Online Course Criticism Blog

Friday, August 19, 2005

Overview of Online Course Criticism

Online courses are complex, human-driven contexts for formal learning. We might want to study them in order to learn more about:

  • Essential components of online courses
  • Effectiveness of online courses relative to other modes of instruction
  • Best practices in instructional and management strategies of online courses

Studying online courses is fraught with challenges. This difficulty is exacerbated, however, by the fact that “online course” means different things in different contexts. The label is routinely applied to situations as varied as a traffic school course taken to avoid increased insurance premiums, a skill improvement tutorial available to U.S. Army tank drivers while deployed abroad, a certification course offered by a professional association to real estate agents, and an English course taken to complete a university’s degree program.
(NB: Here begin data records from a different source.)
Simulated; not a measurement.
{"material": "amorphous B₅₀Y₂₉Mg₁₂Ti₉ oxide", "family": "silicate glasses and oxynitrides", "design": {"base": "B", "second": "Mg", "second_percent": 12, "third": "Ti", "third_percent": 9, "fourth": "Y", "fourth_percent": 29, "nitrogen": 0}, "nominal_atomic_percent": {"B": 20.12, "Mg": 4.83, "O": 59.76, "Ti": 3.62, "Y": 11.67}, "method": "One cell of this glass, which learned potentials quenched from the melt and DFT then relaxed. One cell's values scatter about the glass's. Springs kept the hot anions from pairing. So fast a quench leaves more disorder than a real glass has, and the composition may really crystallise or unmix. VASP then calculated the cells in r²SCAN+rVV10 at one k-point, without spin. A cell counts as relaxed if no force is over 0.15 eV/Å. A learned potential proposes how the ions follow a strain or a field, and directions in which it slides are pinned. That can leave one cell's modulus a fifth too high. The moduli are Voigt's averages, an upper bound. Neighbours are counted within 1.32 times the cation's usual distance to its three nearest anions, and their means are over the cations. The mean bond length averages each kind of bond's median. The formation energy is from the elements' crystals and molecules, whose runs had their own cutoff and k-meshes, with no correction. The electrons' responses are plain r²SCAN's. The spectrum is of independent electrons on a finer mesh, with the empty bands raised by HSE06's shift. Tauc's line is fitted where α is 30,000 to 100,000 per cm, and no gap is given where it ends well below the cells' lowest transitions. The index is at 633 nm, from ε∞ in a finite field, with that spectrum's dispersion.", "check_against_measurements": {"summary": "Against measurements on dense films and bulk glasses of oxides and oxynitrides, this method's mean error, and its root-mean-square error in a change, were: density 1% low and 5% (45 cases); Young's modulus 18% low and 21% (29 cases); index 1% high and 3% (34 cases); dielectric constant κ 3% low and 37% (76 cases); Tauc gap 13% low and 23% (31 cases, and 1 with no value). Over amorphous materials of all sorts, they were 1% high and 2% for 50 bond lengths, and 1% high and 13% for 53 coordination numbers. No formation energy or thermal conductivity was compared.", "properties": {"density": {"bar": "met", "least_change_taken_as_resolved": "12%"}, "Young's modulus": {"bar": "missed, with an error in a change of 21% (23% among films), against a bar of 11% and 64% for predicting no change", "least_change_taken_as_resolved": "26%"}, "refractive index": {"bar": "missed, with an error in a change of 4.1% among films, against a bar of 3.5% and 19% for predicting no change", "least_change_taken_as_resolved": "7%"}, "dielectric constant κ": {"bar": "missed, with an error in a change of 37% (45% among films), against a bar of 15% and 90% for predicting no change", "least_change_taken_as_resolved": "57%"}, "Tauc gap": {"bar": "missed, with an error in a change of 23%, against a bar of 9% and 39% for predicting no change", "least_change_taken_as_resolved": "26%"}, "mean bond length": {"bar": "missed, with an error in a change of 2.7% among films, against a bar of 2% and 22% for predicting no change", "least_change_taken_as_resolved": "4%"}, "mean coordination number": {"bar": "missed, with an error in a change of 13% (15% among films), against a bar of 10% and 69% for predicting no change", "least_change_taken_as_resolved": "17%"}}}, "atoms_in_the_cell": {"B": 20, "Mg": 5, "O": 61, "Ti": 4, "Y": 12}, "density_g_per_cm3": 3.56, "youngs_modulus_gpa": 83.865, "mean_coordination": 4.78, "mean_bond_length_angstrom": 1.937, "formation_energy_ev_per_atom": -3.103, "static_dielectric_constant": 10.223, "refractive_index": 1.78, "tauc_gap_ev": 5.031, "bulk_modulus_gpa": 77.369, "shear_modulus_gpa": 31.783, "electronic_dielectric_constant": 3.094, "hse06_gap_between_levels_at_gamma_ev": 4.886, "failures": [], "structure_from_the_learned_potential": {"cubic_cell_side_angstrom": 10.62, "positions_angstrom": {"B": [[1.0, 7.794, 2.05], [10.324, 4.855, 8.412], [7.498, 3.321, 0.586], [1.805, 8.872, 3.824], [6.855, 7.22, 4.028], [3.059, 10.184, 2.275], [0.356, 0.676, 8.243], [9.835, 7.282, 9.264], [7.877, 4.656, 8.143], [8.287, 8.492, 6.92], [5.191, 2.58, 8.355], [2.722, 5.531, 6.332], [8.953, 1.097, 4.656], [5.599, 7.422, 1.372], [3.712, 6.419, 8.68], [8.626, 10.3, 8.606], [0.342, 5.401, 5.854], [3.788, 9.279, 8.235], [2.551, 2.888, 0.884], [3.397, 3.068, 5.454]], "Mg": [[2.784, 8.299, 10.435], [6.101, 9.722, 2.793], [7.485, 4.926, 2.944], [7.812, 5.531, 10.495], [6.758, 2.669, 5.78]], "O": [[7.219, 7.76, 7.271], [1.402, 6.235, 6.09], [7.034, 5.562, 8.674], [9.332, 8.02, 6.151], [0.718, 10.596, 7.149], [2.572, 8.722, 8.472], [10.431, 6.311, 8.516], [3.056, 4.951, 2.811], [6.087, 1.881, 7.519], [4.648, 9.439, 9.315], [10.317, 4.668, 6.859], [0.096, 2.548, 4.724], [10.356, 8.049, 2.495], [4.791, 7.049, 8.14], [7.663, 4.155, 6.893], [6.312, 3.709, 0.101], [8.412, 9.833, 7.339], [4.839, 6.864, 2.378], [2.004, 7.765, 3.031], [8.091, 2.128, 0.269], [2.872, 3.745, 10.5], [8.583, 1.777, 5.817], [6.712, 8.555, 4.275], [3.52, 6.477, 10.031], [8.828, 7.156, 10.184], [5.575, 4.286, 2.737], [6.21, 6.536, 0.488], [6.15, 6.212, 4.656], [1.158, 7.8, 0.725], [2.476, 4.079, 6.05], [4.376, 1.752, 9.096], [4.24, 10.5, 2.844], [7.873, 6.817, 3.206], [9.8, 0.034, 4.638], [8.314, 4.239, 1.274], [2.801, 2.432, 4.247], [0.649, 4.082, 9.038], [4.737, 3.585, 5.144], [9.945, 0.621, 1.05], [5.659, 0.992, 5.062], [4.148, 9.77, 6.995], [1.421, 8.97, 5.092], [1.26, 2.855, 1.389], [3.341, 1.898, 6.45], [8.994, 4.334, 8.915], [7.923, 9.865, 9.687], [2.907, 5.639, 7.831], [9.653, 0.653, 8.785], [2.927, 9.958, 0.947], [3.77, 6.038, 5.532], [10.482, 5.118, 4.619], [1.952, 10.131, 3.175], [1.178, 1.507, 8.933], [8.321, 1.475, 3.487], [3.607, 2.167, 1.405], [10.323, 8.547, 9.049], [6.285, 0.96, 1.794], [7.958, 3.881, 4.45], [8.138, 9.665, 2.127], [4.876, 3.869, 8.137], [5.688, 8.745, 1.084]], "Ti": [[8.232, 0.847, 1.783], [4.834, 0.785, 6.611], [9.299, 3.554, 5.499], [4.482, 5.492, 3.766]], "Y": [[4.559, 4.894, 0.724], [10.268, 2.442, 10.343], [0.824, 8.261, 7.14], [1.282, 0.714, 5.143], [2.591, 3.293, 8.367], [9.018, 8.651, 4.026], [1.287, 3.829, 3.402], [9.756, 9.111, 0.568], [6.481, 8.06, 9.354], [4.75, 0.449, 0.26], [5.766, 5.688, 6.781], [4.876, 2.128, 3.226]]}}, "structure_relaxed_by_dft": {"cubic_cell_side_angstrom": 10.626, "positions_angstrom": {"B": [[1.006, 7.792, 2.034], [10.332, 4.863, 8.425], [7.467, 3.299, 0.567], [1.811, 8.87, 3.818], [6.862, 7.23, 4.028], [3.073, 10.19, 2.272], [0.367, 0.671, 8.247], [9.854, 7.293, 9.275], [7.875, 4.672, 8.162], [8.281, 8.488, 6.921], [5.201, 2.602, 8.366], [2.718, 5.529, 6.346], [8.966, 1.112, 4.655], [5.606, 7.409, 1.385], [3.708, 6.428, 8.69], [8.635, 10.297, 8.608], [0.335, 5.404, 5.864], [3.797, 9.284, 8.226], [2.54, 2.885, 0.893], [3.397, 3.067, 5.464]], "Mg": [[2.777, 8.301, 10.44], [6.113, 9.724, 2.78], [7.48, 4.926, 2.942], [7.837, 5.541, 10.51], [6.753, 2.697, 5.789]], "O": [[7.204, 7.764, 7.274], [1.396, 6.238, 6.098], [7.028, 5.578, 8.699], [9.33, 8.006, 6.154], [0.734, 10.599, 7.148], [2.584, 8.709, 8.477], [10.453, 6.321, 8.526], [3.071, 4.921, 2.825], [6.089, 1.896, 7.518], [4.671, 9.467, 9.296], [10.313, 4.674, 6.873], [0.098, 2.545, 4.766], [10.371, 8.065, 2.488], [4.787, 7.069, 8.147], [7.666, 4.172, 6.907], [6.27, 3.667, 0.087], [8.42, 9.83, 7.34], [4.84, 6.846, 2.382], [2.018, 7.77, 3.014], [8.092, 2.119, 0.243], [2.87, 3.749, 10.518], [8.576, 1.794, 5.814], [6.732, 8.572, 4.272], [3.527, 6.483, 10.046], [8.843, 7.163, 10.196], [5.591, 4.276, 2.735], [6.227, 6.523, 0.5], [6.14, 6.231, 4.655], [1.153, 7.781, 0.704], [2.466, 4.074, 6.056], [4.381, 1.777, 9.111], [4.258, 10.5, 2.84], [7.881, 6.818, 3.205], [9.804, 0.039, 4.645], [8.276, 4.227, 1.267], [2.802, 2.417, 4.259], [0.647, 4.079, 9.045], [4.735, 3.608, 5.13], [9.955, 0.625, 1.051], [5.682, 1.014, 5.06], [4.135, 9.782, 6.978], [1.403, 8.963, 5.085], [1.242, 2.858, 1.395], [3.378, 1.913, 6.46], [8.995, 4.356, 8.94], [7.928, 9.859, 9.692], [2.906, 5.644, 7.842], [9.668, 0.642, 8.792], [2.94, 9.958, 0.94], [3.766, 6.034, 5.541], [10.484, 5.112, 4.626], [1.968, 10.138, 3.183], [1.191, 1.506, 8.938], [8.358, 1.5, 3.471], [3.589, 2.151, 1.416], [10.333, 8.565, 9.053], [6.294, 0.969, 1.796], [7.952, 3.897, 4.461], [8.142, 9.682, 2.127], [4.88, 3.892, 8.124], [5.693, 8.734, 1.083]], "Ti": [[8.234, 0.855, 1.779], [4.857, 0.783, 6.606], [9.294, 3.568, 5.517], [4.49, 5.471, 3.792]], "Y": [[4.554, 4.895, 0.747], [10.273, 2.443, 10.344], [0.825, 8.269, 7.139], [1.289, 0.705, 5.139], [2.599, 3.3, 8.386], [9.039, 8.656, 4.028], [1.288, 3.817, 3.413], [9.751, 9.127, 0.566], [6.476, 8.052, 9.376], [4.766, 0.464, 0.247], [5.777, 5.731, 6.787], [4.873, 2.133, 3.222]]}}, "run_times": ["melt and quench on the learned potential PET-MAD-S 1.6 (with VASP's single points, to correct its pressure), 6 runs (99 to 102 atoms): 5,230 to 7,485 s each on 4 vCPUs (AMD EPYC).", "r²SCAN+rVV10 relaxation in VASP, 6 runs (99 to 102 atoms): 316 to 1,251 s each on 16 vCPUs (AMD EPYC).", "r²SCAN response to a field in VASP, 4 runs (99 to 102 atoms): 980 to 2,741 s each on 16 vCPUs (AMD EPYC).", "r²SCAN+rVV10 force constants in VASP, 4 runs (99 to 102 atoms): 330 to 739 s each on 16 vCPUs (AMD EPYC, Intel Xeon).", "r²SCAN+rVV10 elastic constants in VASP, 6 runs (99 to 102 atoms): 673 to 1,253 s each on 16 vCPUs (AMD EPYC).", "HSE06 levels in VASP, 4 runs (99 to 102 atoms): 224 to 325 s each on 16 vCPUs (AMD EPYC).", "r²SCAN optical spectrum in VASP, 4 runs (99 to 102 atoms): 298 to 660 s each on 16 vCPUs (AMD EPYC, Intel Xeon)."]}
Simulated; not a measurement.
{"formula": "C4H5AgN2", "space_group": "P2_1/c", "property": "band gap under pressure", "method": {"name": "r²SCAN+rVV10, from cells of slightly less and more volume with the shape and atoms relaxed, at 0 K", "program": "dft", "known_error": "In our tests of r²SCAN on nine mostly stiff crystals without moments, the gap's dE/d ln V was on average 1.0 eV from the measured one and its dE/dP 7 meV per GPa, though a soft crystal's error per GPa can be many times that."}, "notes": ["Its molecules, chains or layers are only weakly bound to one another, so the modulus, and any slope per GPa, is rough.", "The remaining notes are on the crystal's structure and ground state.", "The gap in r²SCAN+rVV10 is typically 20 to 30% too narrow, by our tests."], "values": {"gap_slope_with_pressure_meV_per_GPa": -160, "gap_slope_with_log_volume_eV": 2.91, "least_direct_gap_slope_with_log_volume_eV": 1.91, "hydrostatic_bulk_modulus_GPa": 18.3}, "structure": {"cell": {"a": 7.372, "b": 5.81, "c": 12.807, "beta": 121.6}, "sites": [["Ag", "2a", 0, 0, 0], ["Ag", "2b", 0.5, 0, 0], ["C", "4e", 0.1565, 0.0655, 0.2717], ["C", "4e", 0.2646, 0.5464, 0.8818], ["C", "4e", 0.2666, 0.7368, 0.2443], ["C", "4e", 0.308, 0.5442, 0.1842], ["N", "4e", 0.1581, 0.5724, 0.685], ["N", "4e", 0.3353, 0.746, 0.3643], ["H", "4e", 0.0805, 0.2317, 0.2492], ["H", "4e", 0.1595, 0.4795, 0.1054], ["H", "4e", 0.2975, 0.4918, 0.9704], ["H", "4e", 0.3848, 0.0973, 0.7482], ["H", "4e", 0.4125, 0.598, 0.1517]], "relaxed_in": "r²SCAN+rVV10", "starting_structure": "a measured one from the Crystallography Open Database"}, "ground_state": {"method": "r²SCAN+rVV10", "program": "dft", "energy_above_hull_meV_per_atom": 194, "band_gap_eV": 3.72, "magnetic_order": "none"}, "notes_on_the_results": {"notes": ["With 2% less and more volume (steps of 0.02 in ln V), and the shape and atoms relaxed, the pressure changes by +0.39 and −0.34 GPa, which is a bulk modulus of 18.3 GPa. Each 1% of volume changes a by 0.63%, b by 0.34% and c by 0.30%, and the angles too.", "The r²SCAN+rVV10 gap changes by −59 meV when squeezed and by +57 meV when stretched, so dE/d ln V is 2.91 eV and dE/dP is −159.6 meV per GPa.", "The least direct gap changes by −39 meV when squeezed and by +37 meV when stretched, so its dE/d ln V is 1.91 eV and its dE/dP is −104.8 meV per GPa.", "The remaining notes are on the crystal's structure and ground state.", "Its volume ends 7% smaller than in the measured structure from which it began. The calculation leaves out thermal and zero-point expansion."]}, "run_times": {"this_property": ["r²SCAN+rVV10 relaxation in a fixed cell, 7 runs (48 atoms, 90 k-points): from 22 s (1 step) to 56 s (7 steps) on 16 vCPUs (AMD EPYC), summing to 4.7 min.", "r²SCAN+rVV10 single point with band energies, 3 runs (48 atoms): from 10 s (24 k-points, bands at 33 k-points) to 14 s (18 k-points, bands at 38 k-points) on 16 vCPUs (AMD EPYC), summing to 36 s.", "Together these used 85 vCPU-minutes."]}}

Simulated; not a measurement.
{"material": "amorphous Ga₂Ti₂O₇ on GaN", "family": "amorphous insulators on GaN and silicon carbide", "design": {"channel": "GaN", "host": "Ti", "guest": "Ga", "share": 0.5, "nitrogen": 0}, "what": "one periodic stack of amorphous Ga₂Ti₂O₇ and GaN(0001), with two interfaces", "formula": "Ga142Ti22H18N120O86", "method": "Quenched from the melt with the learned potential PET-MAD, and partly relaxed in r²SCAN with the channel's inner planes held. The barriers use this stack's line-up, HSE06 edges for the channel, and dielectric-dependent PBE0 edges for the vibrating glass. The channel is two mirrored halves, whose backs are capped with hydrogen and face each other across a gap.", "check_against_measurements": {"summary": "Barriers for holes were compared with 18 photoemission values from three groups, mostly of simple oxides on GaN. A change of insulator within one group's values was 0.63 eV off, against 1.03 eV for predicting no change, but among the metal oxides alone it was hardly better than predicting no change. Barriers for electrons failed the same check (1.6 eV off, no better than no change), and oxynitrides, the interface's own dipole and the other properties are unchecked.", "properties": {"barrier for holes": {"bar": "missed, with an error in a change of 0.63 eV, where 0.5 was allowed and predicting no change gives 1.03", "least_change_taken_as_resolved": "0.65 eV"}}, "failed": {"barrier for electrons": "an error in a change of 1.63 eV, against a bar of 0.50 and 1.60 for predicting no change"}}, "known_limit": "Against 12 measured cases on GaN and SiC, ten of this method's conduction edges were within about 0.8 eV, as often high as low. MgO's was about 3 eV too low, and that of an oxide of Al and Ti 1.5 eV too high. So a change in the barrier for electrons between insulators was no better than predicting none.", "caveats": ["By our own rule, a cell is partly crystallised if its cations' strongest Bragg peak is over half a perfect crystal's. Glassy ones have 0.15 to 0.4 of it, and some lie between.", "The hybrid's gaps of these glasses can miss those of real films by about 2 eV either way. Silica's is 9.9 eV against a measured 8.9 (Afanas'ev and Stesmans, 2000), and MgO's barriers on GaN are 2.3 eV for holes and 0.1 for electrons, against a measured 1.2 and 2.8 (Supardan and colleagues, 2019)."], "against_photoemission": "This very pair wasn't compared. In the check's Ga₂O₃ on GaN, the insulator's conduction edge over the channel's valence edge is 0.38 eV below one group's measured value, and the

Online course criticism (Thompson, 2005), is a mode of inquiry that provides practicing online course professionals (e.g., instructors, administrators, instructional designers, etc.) with an approach that they can use to study online courses from a variety of contexts. A form of educational criticism in the tradition of Stanford curriculum scholar Elliot Eisner (1985, 1991), online course criticism depends upon the heightened perceptions of an expert practitioner and a rigorous qualitative research case study methodology as the bases for portrayal and appraisal of individual online courses. This rendering progresses in a narrowing spiral fashion. That is, the actual course is represented in a rich but limited description followed by progressively narrower treatments of interpretation, evaluation, and a few overarching themes. From the themes presented, readers may choose to generalize to other courses.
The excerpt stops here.